Your objective: Set down the entries below exactly as written.

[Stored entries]
Relaxed structures: SnTiS2Se2

Biaxial strain was applied to SnTiS2Se2 in the (0001) plane. Positive strain is tensile. The atoms and the rest of the lattice relaxed, so that the only stress is the imposed one.

SnTiS2Se2 (P3m1), relaxed in LDA (GPAW):
{"group": "P3m1", "cell": {"a": 3.561, "c": 11.48}, "sites": [["S", "1c", "2/3", "1/3", 0.1355], ["S", "1c", "2/3", "1/3", 0.6174], ["Se", "1b", "1/3", "2/3", 0.3732], ["Se", "1b", "1/3", "2/3", 0.8615], ["Sn", "1a", 0, 0, 0.0049], ["Ti", "1a", 0, 0, 0.5075]]}

SnTiS2Se2 (P3m1), relaxed in r2SCAN+rVV10 (our DFT code):
{"group": "P3m1", "cell": {"a": 3.626, "c": 12.023}, "sites": [["S", "1c", "2/3", "1/3", 0.1275], ["S", "1c", "2/3", "1/3", 0.6129], ["Se", "1b", "1/3", "2/3", 0.38], ["Se", "1b", "1/3", "2/3", 0.8681], ["Sn", "1a", 0, 0, 0.004], ["Ti", "1a", 0, 0, 0.5075]]}

SnTiS2Se2 (P3m1), -1% biaxial strain in the (0001) plane, relaxed in rVV10 (our DFT code):
{"group": "P3m1", "cell": {"a": 3.65, "c": 11.997}, "sites": [["S", "1c", "2/3", "1/3", 0.1323], ["S", "1c", "2/3", "1/3", 0.6143], ["Se", "1b", "1/3", "2/3", 0.3766], ["Se", "1b", "1/3", "2/3", 0.864], ["Sn", "1a", 0, 0, 0.0047], ["Ti", "1a", 0, 0, 0.5081]]}

SnTiS2Se2 (P3m1), -1% biaxial strain in the (0001) plane, relaxed in LDA (GPAW):
{"group": "P3m1", "cell": {"a": 3.526, "c": 11.565}, "sites": [["S", "1c", "2/3", "1/3", 0.135], ["S", "1c", "2/3", "1/3", 0.6187], ["Se", "1b", "1/3", "2/3", 0.3733], ["Se", "1b", "1/3", "2/3", 0.8609], ["Sn", "1a", 0, 0, 0.0044], ["Ti", "1a", 0, 0, 0.5078]]}

SnTiS2Se2 (P3m1), -0.5% biaxial strain in the (0001) plane, relaxed in rVV10 (our DFT code):
{"group": "P3m1", "cell": {"a": 3.669, "c": 11.949}, "sites": [["S", "1c", "2/3", "1/3", 0.1325], ["S", "1c", "2/3", "1/3", 0.6138], ["Se", "1b", "1/3", "2/3", 0.3766], ["Se", "1b", "1/3", "2/3", 0.8642], ["Sn", "1a", 0, 0, 0.005], ["Ti", "1a", 0, 0, 0.5079]]}

SnTiS2Se2 (P3m1), -0.5% biaxial strain in the (0001) plane, relaxed in LDA (GPAW):
{"group": "P3m1", "cell": {"a": 3.543, "c": 11.525}, "sites": [["S", "1c", "2/3", "1/3", 0.1351], ["S", "1c", "2/3", "1/3", 0.6181], ["Se", "1b", "1/3", "2/3", 0.3733], ["Se", "1b", "1/3", "2/3", 0.8612], ["Sn", "1a", 0, 0, 0.0046], ["Ti", "1a", 0, 0, 0.5077]]}

SnTiS2Se2 (P3m1), +0.5% biaxial strain in the (0001) plane, relaxed in rVV10 (our DFT code):
{"group": "P3m1", "cell": {"a": 3.705, "c": 11.855}, "sites": [["S", "1c", "2/3", "1/3", 0.1329], ["S", "1c", "2/3", "1/3", 0.6129], ["Se", "1b", "1/3", "2/3", 0.3765], ["Se", "1b", "1/3", "2/3", 0.8644], ["Sn", "1a", 0, 0, 0.0053], ["Ti", "1a", 0, 0, 0.5078]]}

SnTiS2Se2 (P3m1), +0.5% biaxial strain in the (0001) plane, relaxed in LDA (GPAW):
{"group": "P3m1", "cell": {"a": 3.579, "c": 11.431}, "sites": [["S", "1c", "2/3", "1/3", 0.1359], ["S", "1c", "2/3", "1/3", 0.6168], ["Se", "1b", "1/3", "2/3", 0.3729], ["Se", "1b", "1/3", "2/3", 0.8618], ["Sn", "1a", 0, 0, 0.0053], ["Ti", "1a", 0, 0, 0.5072]]}

SnTiS2Se2 (P3m1), +1% biaxial strain in the (0001) plane, relaxed in rVV10 (our DFT code):
{"group": "P3m1", "cell": {"a": 3.724, "c": 11.807}, "sites": [["S", "1c", "2/3", "1/3", 0.1331], ["S", "1c", "2/3", "1/3", 0.6125], ["Se", "1b", "1/3", "2/3", 0.3765], ["Se", "1b", "1/3", "2/3", 0.8645], ["Sn", "1a", 0, 0, 0.0055], ["Ti", "1a", 0, 0, 0.5078]]}

SnTiS2Se2 (P3m1), +1% biaxial strain in the (0001) plane, relaxed in LDA (GPAW):
{"group": "P3m1", "cell": {"a": 3.597, "c": 11.32}, "sites": [["S", "1c", "2/3", "1/3", 0.1374], ["S", "1c", "2/3", "1/3", 0.6164], ["Se", "1b", "1/3", "2/3", 0.3721], ["Se", "1b", "1/3", "2/3", 0.8617], ["Sn", "1a", 0, 0, 0.006], ["Ti", "1a", 0, 0, 0.5064]]}

SnTiS2Se2 (P3m1), +1% biaxial strain in the (0001) plane, relaxed in r2SCAN+rVV10 (our DFT code):
{"group": "P3m1", "cell": {"a": 3.662, "c": 11.941}, "sites": [["S", "1c", "2/3", "1/3", 0.1277], ["S", "1c", "2/3", "1/3", 0.612], ["Se", "1b", "1/3", "2/3", 0.3802], ["Se", "1b", "1/3", "2/3", 0.8684], ["Sn", "1a", 0, 0, 0.0043], ["Ti", "1a", 0, 0, 0.5074]]}

SnTiS2Se2 (P3m1), +1% biaxial strain in the (0001) plane, other dimensions held, relaxed in rVV10 (our DFT code):
{"group": "P3m1", "cell": {"a": 3.724, "c": 11.904}, "sites": [["S", "1c", "2/3", "1/3", 0.1323], ["S", "1c", "2/3", "1/3", 0.6116], ["Se", "1b", "1/3", "2/3", 0.3772], ["Se", "1b", "1/3", "2/3", 0.8656], ["Sn", "1a", 0, 0, 0.0056], ["Ti", "1a", 0, 0, 0.5077]]}

SnTiS2Se2 (P3m1), +1% biaxial strain in the (0001) plane, other dimensions held, relaxed in LDA (GPAW):
{"group": "P3m1", "cell": {"a": 3.597, "c": 11.475}, "sites": [["S", "1c", "2/3", "1/3", 0.1352], ["S", "1c", "2/3", "1/3", 0.6154], ["Se", "1b", "1/3", "2/3", 0.3737], ["Se", "1b", "1/3", "2/3", 0.8631], ["Sn", "1a", 0, 0, 0.0056], ["Ti", "1a", 0, 0, 0.5071]]}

Answer below:
Relaxed structures: SnTiS2Se2

Biaxial strain was applied to SnTiS2Se2 in the (0001) plane. Positive strain is tensile. The atoms and the rest of the lattice relaxed, so that the only stress is the imposed one.

SnTiS2Se2 (P3m1), relaxed in LDA (GPAW):
{"group": "P3m1", "cell": {"a": 3.561, "c": 11.48}, "sites": [["S", "1c", "2/3", "1/3", 0.1355], ["S", "1c", "2/3", "1/3", 0.6174], ["Se", "1b", "1/3", "2/3", 0.3732], ["Se", "1b", "1/3", "2/3", 0.8615], ["Sn", "1a", 0, 0, 0.0049], ["Ti", "1a", 0, 0, 0.5075]]}

SnTiS2Se2 (P3m1), relaxed in r2SCAN+rVV10 (our DFT code):
{"group": "P3m1", "cell": {"a": 3.626, "c": 12.023}, "sites": [["S", "1c", "2/3", "1/3", 0.1275], ["S", "1c", "2/3", "1/3", 0.6129], ["Se", "1b", "1/3", "2/3", 0.38], ["Se", "1b", "1/3", "2/3", 0.8681], ["Sn", "1a", 0, 0, 0.004], ["Ti", "1a", 0, 0, 0.5075]]}

SnTiS2Se2 (P3m1), -1% biaxial strain in the (0001) plane, relaxed in rVV10 (our DFT code):
{"group": "P3m1", "cell": {"a": 3.65, "c": 11.997}, "sites": [["S", "1c", "2/3", "1/3", 0.1323], ["S", "1c", "2/3", "1/3", 0.6143], ["Se", "1b", "1/3", "2/3", 0.3766], ["Se", "1b", "1/3", "2/3", 0.864], ["Sn", "1a", 0, 0, 0.0047], ["Ti", "1a", 0, 0, 0.5081]]}

SnTiS2Se2 (P3m1), -1% biaxial strain in the (0001) plane, relaxed in LDA (GPAW):
{"group": "P3m1", "cell": {"a": 3.526, "c": 11.565}, "sites": [["S", "1c", "2/3", "1/3", 0.135], ["S", "1c", "2/3", "1/3", 0.6187], ["Se", "1b", "1/3", "2/3", 0.3733], ["Se", "1b", "1/3", "2/3", 0.8609], ["Sn", "1a", 0, 0, 0.0044], ["Ti", "1a", 0, 0, 0.5078]]}

SnTiS2Se2 (P3m1), -0.5% biaxial strain in the (0001) plane, relaxed in rVV10 (our DFT code):
{"group": "P3m1", "cell": {"a": 3.669, "c": 11.949}, "sites": [["S", "1c", "2/3", "1/3", 0.1325], ["S", "1c", "2/3", "1/3", 0.6138], ["Se", "1b", "1/3", "2/3", 0.3766], ["Se", "1b", "1/3", "2/3", 0.8642], ["Sn", "1a", 0, 0, 0.005], ["Ti", "1a", 0, 0, 0.5079]]}

SnTiS2Se2 (P3m1), -0.5% biaxial strain in the (0001) plane, relaxed in LDA (GPAW):
{"group": "P3m1", "cell": {"a": 3.543, "c": 11.525}, "sites": [["S", "1c", "2/3", "1/3", 0.1351], ["S", "1c", "2/3", "1/3", 0.6181], ["Se", "1b", "1/3", "2/3", 0.3733], ["Se", "1b", "1/3", "2/3", 0.8612], ["Sn", "1a", 0, 0, 0.0046], ["Ti", "1a", 0, 0, 0.5077]]}

SnTiS2Se2 (P3m1), +0.5% biaxial strain in the (0001) plane, relaxed in rVV10 (our DFT code):
{"group": "P3m1", "cell": {"a": 3.705, "c": 11.855}, "sites": [["S", "1c", "2/3", "1/3", 0.1329], ["S", "1c", "2/3", "1/3", 0.6129], ["Se", "1b", "1/3", "2/3", 0.3765], ["Se", "1b", "1/3", "2/3", 0.8644], ["Sn", "1a", 0, 0, 0.0053], ["Ti", "1a", 0, 0, 0.5078]]}

SnTiS2Se2 (P3m1), +0.5% biaxial strain in the (0001) plane, relaxed in LDA (GPAW):
{"group": "P3m1", "cell": {"a": 3.579, "c": 11.431}, "sites": [["S", "1c", "2/3", "1/3", 0.1359], ["S", "1c", "2/3", "1/3", 0.6168], ["Se", "1b", "1/3", "2/3", 0.3729], ["Se", "1b", "1/3", "2/3", 0.8618], ["Sn", "1a", 0, 0, 0.0053], ["Ti", "1a", 0, 0, 0.5072]]}

SnTiS2Se2 (P3m1), +1% biaxial strain in the (0001) plane, relaxed in rVV10 (our DFT code):
{"group": "P3m1", "cell": {"a": 3.724, "c": 11.807}, "sites": [["S", "1c", "2/3", "1/3", 0.1331], ["S", "1c", "2/3", "1/3", 0.6125], ["Se", "1b", "1/3", "2/3", 0.3765], ["Se", "1b", "1/3", "2/3", 0.8645], ["Sn", "1a", 0, 0, 0.0055], ["Ti", "1a", 0, 0, 0.5078]]}

SnTiS2Se2 (P3m1), +1% biaxial strain in the (0001) plane, relaxed in LDA (GPAW):
{"group": "P3m1", "cell": {"a": 3.597, "c": 11.32}, "sites": [["S", "1c", "2/3", "1/3", 0.1374], ["S", "1c", "2/3", "1/3", 0.6164], ["Se", "1b", "1/3", "2/3", 0.3721], ["Se", "1b", "1/3", "2/3", 0.8617], ["Sn", "1a", 0, 0, 0.006], ["Ti", "1a", 0, 0, 0.5064]]}

SnTiS2Se2 (P3m1), +1% biaxial strain in the (0001) plane, relaxed in r2SCAN+rVV10 (our DFT code):
{"group": "P3m1", "cell": {"a": 3.662, "c": 11.941}, "sites": [["S", "1c", "2/3", "1/3", 0.1277], ["S", "1c", "2/3", "1/3", 0.612], ["Se", "1b", "1/3", "2/3", 0.3802], ["Se", "1b", "1/3", "2/3", 0.8684], ["Sn", "1a", 0, 0, 0.0043], ["Ti", "1a", 0, 0, 0.5074]]}

SnTiS2Se2 (P3m1), +1% biaxial strain in the (0001) plane, other dimensions held, relaxed in rVV10 (our DFT code):
{"group": "P3m1", "cell": {"a": 3.724, "c": 11.904}, "sites": [["S", "1c", "2/3", "1/3", 0.1323], ["S", "1c", "2/3", "1/3", 0.6116], ["Se", "1b", "1/3", "2/3", 0.3772], ["Se", "1b", "1/3", "2/3", 0.8656], ["Sn", "1a", 0, 0, 0.0056], ["Ti", "1a", 0, 0, 0.5077]]}

SnTiS2Se2 (P3m1), +1% biaxial strain in the (0001) plane, other dimensions held, relaxed in LDA (GPAW):
{"group": "P3m1", "cell": {"a": 3.597, "c": 11.475}, "sites": [["S", "1c", "2/3", "1/3", 0.1352], ["S", "1c", "2/3", "1/3", 0.6154], ["Se", "1b", "1/3", "2/3", 0.3737], ["Se", "1b", "1/3", "2/3", 0.8631], ["Sn", "1a", 0, 0, 0.0056], ["Ti", "1a", 0, 0, 0.5071]]}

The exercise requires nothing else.